Further impacting funding availability for the U.S. port system, the financial crisis has lead to curtailment, to some extent, of private-sector funds available for port infrastructure. While this market for capital has not completely evaporated, as exemplified by the recent offer by CenterPoint Properties for Virginia Port Authority marine facilities and the Ports America concession at Oakland, the multiples on earnings before interest, taxes, depreciation and amortization, commonly known as EBITDA, have fallen from a high of 30-plus for the Maher Terminal acquisitions in March 2007, to about an 8 multiple in current times.

With respect to the inland waterways, Martin Associates reported that, in 2000, the majority of the locks and lock chambers in place on U.S. inland waterways are fewer than 1,000 feet in length.
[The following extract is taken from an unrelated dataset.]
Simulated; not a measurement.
{"formula": "Tb3CuSiSe7", "space_group": "P6_3", "property": "effective masses", "method": {"name": "r²SCAN without spin–orbit coupling or phonons, as the bare bands' conductivity masses, averaged over each edge's carriers at 300 K", "program": "Our DFT code and BoltzTraP2 26.3.1", "known_error": "We have no test with 4f electrons in the core, and in our tests against HSE06 with spin–orbit coupling, r²SCAN's mean masses were 8% off for the electrons of 12 semiconductors and 13% off for the holes of nine, which were mostly too light."}, "notes": ["A carrier's mass is the harmonic mean over directions.", "The distance to the next band is the least at one k-point, among the states within 0.1 eV of the edge.", "Real 4f levels, which are left out, can lie within the gap, and then take the place of a band edge.", "Coordinates of k are in the reciprocal axes of the conventional cell.", "The remaining notes are on the crystal's structure and ground state.", "Tb is calculated as trivalent, with its 4f electrons held in the core, so their moment and levels are left out. Its PAW file is pslibrary's, regenerated with an added f projector that was set by agreement with VASP.", "r²SCAN puts Cu's and Ag's filled d levels too high, so such a compound's gap is typically 0.6 to 1.1 eV too narrow, and can close."], "structure": {"cell": {"a": 10.329, "c": 6.017}, "sites": [["Tb", "6c", 0.1328, 0.3562, 0], ["Cu", "2a", 0, 0, 0.452], ["Si", "2b", "1/3", "2/3", 0.5903], ["Se", "2b", "1/3", "2/3", 0.2162], ["Se", "6c", 0.0985, 0.2595, 0.468], ["Se", "6c", 0.1017, 0.5794, 0.7425]], "relaxed_in": "r²SCAN", "starting_structure": "a calculated one from the Materials Project"}, "values": {"electron_mass_mₑ": 0.73, "electron_density_of_states_mass_mₑ": 1.1, "effective_density_of_conduction_states_at_300_K_per_cm3": 2.8e+19, "conduction_bottom_at": "K", "distance_to_the_next_conduction_band_eV": 0.46, "hole_mass_mₑ": 1.0, "hole_masses_by_direction_mₑ": {"in the ab plane": 0.76, "along c": 3.9}, "hole_density_of_states_mass_mₑ": 1.9, "effective_density_of_valence_states_at_300_K_per_cm3": 6.5e+19, "valence_top_at": "near k = (0, 0, 0.24)", "distance_to_the_next_valence_band_eV": 0.0}, "ground_state": {"method": "r²SCAN", "program": "our DFT code", "energy_above_hull_meV_per_atom": 0, "magnetic_order_without_4f_moments": "none"}, "run_times": {"this_property": ["Our DFT code, r²SCAN single point with band energies, 6 runs (24 atoms, 36 k-points): from 17 s (bands at 16 k-points) to 3.5 min (bands at 320 k-points) on 16 vCPUs (AMD EPYC), summing to 10 min.", "Our DFT code, r²SCAN single point with band energies (24 atoms, 36 k-points, bands at 1 k-point): 50 s on 4 vCPUs (Intel Xeon).", "BoltzTraP2, band interpolation and Boltzmann transport (24 atoms, 5 bands, 304 irreducible k-points): 10 s on 4 vCPUs (AMD EPYC).", "Together these used 2.8 vCPU-hours."]}}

In this same report, the U.S. Army Corps of Engineers reported that 15 percent of the locks are 1,000 to 1,200 feet long, 60 percent are between 600 and 900 feet long, and 25 percent are fewer than 600 feet long. More importantly, about 50 percent of the locks and dams are now approaching 60 years of age and reaching the end of their economic life.

Not only is age and the need to replace these aging locks and dams a constraint on the ability of the inland waterways to handle cargo in the future, but the potential failure of one or more of the lock systems would be catastrophic in terms of loss of life as well as economic impact. The inefficiency of the older lock and dam system results in direct costs to barge operators as well as other users of the inland waterways system in terms of time delays and lost export opportunities of the nation's agricultural sector, according to a December 2000 white paper sponsored by the Marine Transportation System National Advisory Council.

With the need to stimulate the faltering economy, the marine transportation system offers an attractive and productive segment to which funds should be directed. It would be difficult to identify a single transportation sector that supports nearly 16 million high-paying jobs, as well as a sector that is vital to enhancing the competitive position of U.S. manufacturing and agricultural sectors in the global economy, and where investments in infrastructure, such as the locks and dams on the inland waterway system, will not only improve the competitive economic environment of the nation, but, more importantly, potentially avert a major life-threatening catastrophe.